The stories that shaped the past decade in mining

JANUARY 1 not only brings a new year, but also a new decade. MNN reflects on the key themes of the past 10 years.
The stories that shaped the past decade in mining The stories that shaped the past decade in mining The stories that shaped the past decade in mining The stories that shaped the past decade in mining The stories that shaped the past decade in mining

Image: iStock/smshoot

Blockbuster deals

M&A is a common theme in any industry, and while the huge and often poorly timed takeovers of the previous decade (remember Rio Tinto's US$38.1 billion takeover of Alcan in 2007?) but the last decade has seen multiple super-mergers in mining.

Late last decade, BHP scrapped a bid for Rio in favour of a joint venture of their respective iron ore operations, which was also later pulled.

The two sat out M&A in the 2010s as bad decisions came back to haunt them.

Earlier this month, Lion Selection's Hedley Widdup argued the 2011 listing of Glencore was one of the decade's most significant events, with the previously private commodities giant raising 2-3 weeks' worth of London turnover in one hit.

But it was what happened after the listing when things got really interesting.

Months after listing, in early 2012, Glencore and Xstrata announced a US$90 billion merger.

Glencore already owned 34% of Xstrata and initially, the deal was friendly, with the merged company to be known as Glencore Xstrata International and be led by Xstrata chairman Sir John Bond and CEO Mick Davis.
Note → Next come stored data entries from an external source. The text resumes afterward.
Relaxed structures: Sn3Ge2Si7

In Sn3Ge2Si7, one Si atom in 21 (site 7 of 7) was replaced by C, Al or P. All runs used one cell of 36 atoms, in which the atoms and the lattice relaxed.

Sn3Ge2Si7 (P3m1), relaxed in SG4 (VASP):
{"group": "P3m1", "cell": {"a": 4.051, "c": 19.902}, "sites": [["Ge", "1a", 0, 0, 0.2421], ["Ge", "1c", "2/3", "1/3", 0.5428], ["Si", "1a", 0, 0, 0.7583], ["Si", "1a", 0, 0, 0.8755], ["Si", "1b", "1/3", "2/3", 0.0884], ["Si", "1b", "1/3", "2/3", 0.2053], ["Si", "1b", "1/3", "2/3", 0.5801], ["Si", "1c", "2/3", "1/3", 0.4227], ["Si", "1c", "2/3", "1/3", 0.91], ["Sn", "1a", 0, 0, 0.3747], ["Sn", "1b", "1/3", "2/3", 0.7099], ["Sn", "1c", "2/3", "1/3", 0.0401]]}

C substituting for Si (site 7 of 7) in Sn3Ge2Si7 (P3m1), 1 in 21, relaxed in r2SCAN (our DFT code):
{"group": "P31m", "cell": {"a": 6.99, "c": 19.798}, "sites": [["C", "1a", 0, 0, 0.0901], ["Ge", "3c", 0, 0.3339, 0.5412], ["Ge", "3c", 0, 0.6738, 0.2373], ["Si", "1a", 0, 0, 0.187], ["Si", "1a", 0, 0, 0.5801], ["Si", "2b", "1/3", "2/3", 0.0884], ["Si", "2b", "1/3", "2/3", 0.2049], ["Si", "2b", "1/3", "2/3", 0.5797], ["Si", "3c", 0, 0.3271, 0.9153], ["Si", "3c", 0, 0.3359, 0.42], ["Si", "3c", 0, 0.6644, 0.8789], ["Si", "3c", 0, 0.6644, 0.7605], ["Sn", "1a", 0, 0, 0.7121], ["Sn", "2b", "1/3", "2/3", 0.7104], ["Sn", "3c", 0, 0.298, 0.0473], ["Sn", "3c", 0, 0.6709, 0.3709]]}

C substituting for Si (site 7 of 7) in Sn3Ge2Si7 (P3m1), 1 in 21, relaxed in PBEsol (our DFT code):
{"group": "P31m", "cell": {"a": 6.973, "c": 19.736}, "sites": [["C", "1a", 0, 0, 0.0898], ["Ge", "3c", 0, 0.3338, 0.5414], ["Ge", "3c", 0, 0.6743, 0.2368], ["Si", "1a", 0, 0, 0.1867], ["Si", "1a", 0, 0, 0.5804], ["Si", "2b", "1/3", "2/3", 0.0882], ["Si", "2b", "1/3", "2/3", 0.205], ["Si", "2b", "1/3", "2/3", 0.5797], ["Si", "3c", 0, 0.3272, 0.9153], ["Si", "3c", 0, 0.3362, 0.42], ["Si", "3c", 0, 0.6641, 0.7607], ["Si", "3c", 0, 0.6641, 0.8793], ["Sn", "1a", 0, 0, 0.7123], ["Sn", "2b", "1/3", "2/3", 0.7103], ["Sn", "3c", 0, 0.2973, 0.0474], ["Sn", "3c", 0, 0.6713, 0.3706]]}

C substituting for Si (site 7 of 7) in Sn3Ge2Si7 (P3m1), 1 in 21, relaxed in SG4 (VASP):
{"group": "P31m", "cell": {"a": 6.949, "c": 19.681}, "sites": [["C", "1a", 0, 0, 0.0896], ["Ge", "3c", 0, 0.3338, 0.5414], ["Ge", "3c", 0, 0.6747, 0.2365], ["Si", "1a", 0, 0, 0.1864], ["Si", "1a", 0, 0, 0.5804], ["Si", "2b", "1/3", "2/3", 0.0882], ["Si", "2b", "1/3", "2/3", 0.205], ["Si", "2b", "1/3", "2/3", 0.5796], ["Si", "3c", 0, 0.3272, 0.9153], ["Si", "3c", 0, 0.3365, 0.4201], ["Si", "3c", 0, 0.6639, 0.7611], ["Si", "3c", 0, 0.6639, 0.8795], ["Sn", "1a", 0, 0, 0.7125], ["Sn", "2b", "1/3", "2/3", 0.7102], ["Sn", "3c", 0, 0.2969, 0.0473], ["Sn", "3c", 0, 0.6715, 0.3704]]}

Al substituting for Si (site 7 of 7) in Sn3Ge2Si7 (P3m1), 1 in 21, relaxed in r2SCAN (our DFT code):
{"group": "P31m", "cell": {"a": 7.045, "c": 20.185}, "sites": [["Al", "1a", 0, 0, 0.9096], ["Ge", "3c", 0, 0.3343, 0.7565], ["Ge", "3c", 0, 0.6671, 0.4572], ["Si", "1a", 0, 0, 0.4192], ["Si", "1a", 0, 0, 0.7906], ["Si", "2b", "1/3", "2/3", 0.4192], ["Si", "2b", "1/3", "2/3", 0.7955], ["Si", "2b", "1/3", "2/3", 0.9125], ["Si", "3c", 0, 0.3323, 0.1258], ["Si", "3c", 0, 0.3325, 0.2421], ["Si", "3c", 0, 0.6641, 0.0905], ["Si", "3c", 0, 0.6681, 0.5759], ["Sn", "1a", 0, 0, 0.291], ["Sn", "2b", "1/3", "2/3", 0.2905], ["Sn", "3c", 0, 0.3356, 0.6251], ["Sn", "3c", 0, 0.6647, 0.9617]]}

Al substituting for Si (site 7 of 7) in Sn3Ge2Si7 (P3m1), 1 in 21, relaxed in PBEsol (our DFT code):
{"group": "P31m", "cell": {"a": 7.023, "c": 20.14}, "sites": [["Al", "1a", 0, 0, 0.0905], ["Ge", "3c", 0, 0.3329, 0.543], ["Ge", "3c", 0, 0.6655, 0.2431], ["Si", "1a", 0, 0, 0.2096], ["Si", "1a", 0, 0, 0.5809], ["Si", "2b", "1/3", "2/3", 0.0873], ["Si", "2b", "1/3", "2/3", 0.2043], ["Si", "2b", "1/3", "2/3", 0.5809], ["Si", "3c", 0, 0.3317, 0.4243], ["Si", "3c", 0, 0.3359, 0.9094], ["Si", "3c", 0, 0.6676, 0.7582], ["Si", "3c", 0, 0.6678, 0.8746], ["Sn", "1a", 0, 0, 0.7089], ["Sn", "2b", "1/3", "2/3", 0.7095], ["Sn", "3c", 0, 0.3352, 0.0382], ["Sn", "3c", 0, 0.6641, 0.3746]]}

Al substituting for Si (site 7 of 7) in Sn3Ge2Si7 (P3m1), 1 in 21, relaxed in SG4 (VASP):
{"group": "P31m", "cell": {"a": 6.997, "c": 20.098}, "sites": [["Al", "1a", 0, 0, 0.0909], ["Ge", "3c", 0, 0.3329, 0.5432], ["Ge", "3c", 0, 0.6652, 0.243], ["Si", "1a", 0, 0, 0.2099], ["Si", "1a", 0, 0, 0.5809], ["Si", "2b", "1/3", "2/3", 0.0874], ["Si", "2b", "1/3", "2/3", 0.2041], ["Si", "2b", "1/3", "2/3", 0.5809], ["Si", "3c", 0, 0.3314, 0.4246], ["Si", "3c", 0, 0.3359, 0.9092], ["Si", "3c", 0, 0.6676, 0.7585], ["Si", "3c", 0, 0.6678, 0.8746], ["Sn", "1a", 0, 0, 0.7088], ["Sn", "2b", "1/3", "2/3", 0.7094], ["Sn", "3c", 0, 0.3351, 0.0378], ["Sn", "3c", 0, 0.6638, 0.3744]]}

P substituting for Si (site 7 of 7) in Sn3Ge2Si7 (P3m1), 1 in 21, relaxed in r2SCAN (our DFT code):
{"group": "P31m", "cell": {"a": 7.092, "c": 19.866}, "sites": [["Ge", "3c", 0, 0.3335, 0.2416], ["Ge", "3c", 0, 0.6664, 0.5432], ["P", "1a", 0, 0, 0.0885], ["Si", "1a", 0, 0, 0.2053], ["Si", "1a", 0, 0, 0.5792], ["Si", "2b", "1/3", "2/3", 0.0903], ["Si", "2b", "1/3", "2/3", 0.2074], ["Si", "2b", "1/3", "2/3", 0.5792], ["Si", "3c", 0, 0.3329, 0.876], ["Si", "3c", 0, 0.3336, 0.7578], ["Si", "3c", 0, 0.6658, 0.4222], ["Si", "3c", 0, 0.67, 0.9087], ["Sn", "1a", 0, 0, 0.7103], ["Sn", "2b", "1/3", "2/3", 0.71], ["Sn", "3c", 0, 0.3318, 0.3751], ["Sn", "3c", 0, 0.6643, 0.0397]]}

P substituting for Si (site 7 of 7) in Sn3Ge2Si7 (P3m1), 1 in 21, relaxed in PBEsol (our DFT code):
{"group": "P31m", "cell": {"a": 7.073, "c": 19.804}, "sites": [["Ge", "3c", 0, 0.3334, 0.7587], ["Ge", "3c", 0, 0.6664, 0.4565], ["P", "1a", 0, 0, 0.9118], ["Si", "1a", 0, 0, 0.4207], ["Si", "1a", 0, 0, 0.7949], ["Si", "2b", "1/3", "2/3", 0.4208], ["Si", "2b", "1/3", "2/3", 0.7924], ["Si", "2b", "1/3", "2/3", 0.9097], ["Si", "3c", 0, 0.3331, 0.1236], ["Si", "3c", 0, 0.3337, 0.2419], ["Si", "3c", 0, 0.6656, 0.5778], ["Si", "3c", 0, 0.67, 0.0916], ["Sn", "1a", 0, 0, 0.2896], ["Sn", "2b", "1/3", "2/3", 0.29], ["Sn", "3c", 0, 0.3315, 0.625], ["Sn", "3c", 0, 0.6646, 0.9605]]}

P substituting for Si (site 7 of 7) in Sn3Ge2Si7 (P3m1), 1 in 21, relaxed in SG4 (VASP):
{"group": "P31m", "cell": {"a": 7.051, "c": 19.737}, "sites": [["Ge", "3c", 0, 0.3336, 0.5437], ["Ge", "3c", 0, 0.6669, 0.2411], ["P", "1a", 0, 0, 0.0881], ["Si", "1a", 0, 0, 0.2049], ["Si", "1a", 0, 0, 0.5793], ["Si", "2b", "1/3", "2/3", 0.0903], ["Si", "2b", "1/3", "2/3", 0.2077], ["Si", "2b", "1/3", "2/3", 0.5791], ["Si", "3c", 0, 0.3298, 0.9081], ["Si", "3c", 0, 0.3346, 0.4224], ["Si", "3c", 0, 0.6662, 0.7583], ["Si", "3c", 0, 0.6669, 0.8766], ["Sn", "1a", 0, 0, 0.7105], ["Sn", "2b", "1/3", "2/3", 0.71], ["Sn", "3c", 0, 0.3354, 0.0392], ["Sn", "3c", 0, 0.6687, 0.3749]]}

Glencore CEO Ivan Glasenberg would be deputy CEO.

However, after objections from Qatar and shareholders due to hefty severance payments, in September 2012, Glencore upped its offer and went hostile just hours before shareholders were due to vote.

After meeting regulatory requirements to sell off a bunch of assets, the deal went through and Davis found himself out of a job.

The ink was barely dry when Glencore dropped the Xstrata from its name.

In late 2014, Rio confirmed Glencore had been in contact over a potential merger, which was unanimously rejected by its board.

Only weeks ago, speculation mounted again over a possible Glencore-Rio tie-up thanks to the Australian Financial Review, which noted Glasenberg and CFO Steve Kalmin were both in Australia.

The 2010s also changed the landscape of the gold sector.

Sector leaders Barrick Gold and Newmont Mining were in merger talks in early 2014, which was likely to involve a major Australian spin-off company, but negotiations were terminated by Newmont which then criticised Barrick chairman John Thornton.

"While we were hopeful that we could achieve that goal, it has become evident to us over the past several weeks that the type of constructive, mutually respectful and partnership-oriented relationship necessary to realise the potential benefits of that combination does not yet exist," then-Newmont chairman Vincent A Calarco wrote in an open letter to Barrick in April 2014.

On the eve of the 2018 Denver Gold Forum, Barrick announced a merger with market darling Randgold Resources, which one onlooker likened to Barrick paying $18 billion for a CEO in Mark Bristow.

The deal cemented Barrick's flailing status as the world's largest gold miner by market capitalisation.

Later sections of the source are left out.